* [What the task requires] A complete, exact copy of the records is needed here.

* [Exercise inputs]
>>>
Simulation summary

CoCu [P-6m2] by PW91 => electronic density of states near the Fermi level (within about 0.2 eV) 1.064 states/eV per atom, mean magnitude of the group velocity on the Fermi surface 2.987 10⁵ m/s, spin polarisation near the Fermi level -66.96 %, maximum site-projected spin moment 1.511 μB
orthorhombic TiNbO4(010) [#30], film 4.7 angstroms in thickness by DFT (PBE) (remark: doubtful: it includes the strain energy of another functional's geometry) => surface energy γ 1.26 J/m2
orthorhombic MnNiF4 [#65], neutral missing Mn atom, 24-atom simulation cell by HSE06 hybrid DFT => calculated widest band gap in the vicinity of the Fermi level 1.927 eV, calculated gap between the highest occupied and lowest unoccupied levels 1.580 eV, net spin magnetic moment per cell 5 μB, maximum site-projected spin moment 4.191 μB
WC-type VN [P-6m2] by MACE-MPA-0 (machine-learned potential) => V/N 8.8 Å³ per atom; vs observed: VN (Fm-3m): volume 8.82 Å³/atom (293 K, diffraction)
SrAl4 [I4/mmm], (100) surface, 8.8 Å film by DFT (PBE) (remark: doubtful: it includes the strain energy of another functional's geometry) => surface energy γ 0.86 J/m2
<<<
* [Response to this task]
Simulation summary

CoCu [P-6m2] by PW91 => electronic density of states near the Fermi level (within about 0.2 eV) 1.064 states/eV per atom, mean magnitude of the group velocity on the Fermi surface 2.987 10⁵ m/s, spin polarisation near the Fermi level -66.96 %, maximum site-projected spin moment 1.511 μB
orthorhombic TiNbO4(010) [#30], film 4.7 angstroms in thickness by DFT (PBE) (remark: doubtful: it includes the strain energy of another functional's geometry) => surface energy γ 1.26 J/m2
orthorhombic MnNiF4 [#65], neutral missing Mn atom, 24-atom simulation cell by HSE06 hybrid DFT => calculated widest band gap in the vicinity of the Fermi level 1.927 eV, calculated gap between the highest occupied and lowest unoccupied levels 1.580 eV, net spin magnetic moment per cell 5 μB, maximum site-projected spin moment 4.191 μB
WC-type VN [P-6m2] by MACE-MPA-0 (machine-learned potential) => V/N 8.8 Å³ per atom; vs observed: VN (Fm-3m): volume 8.82 Å³/atom (293 K, diffraction)
SrAl4 [I4/mmm], (100) surface, 8.8 Å film by DFT (PBE) (remark: doubtful: it includes the strain energy of another functional's geometry) => surface energy γ 0.86 J/m2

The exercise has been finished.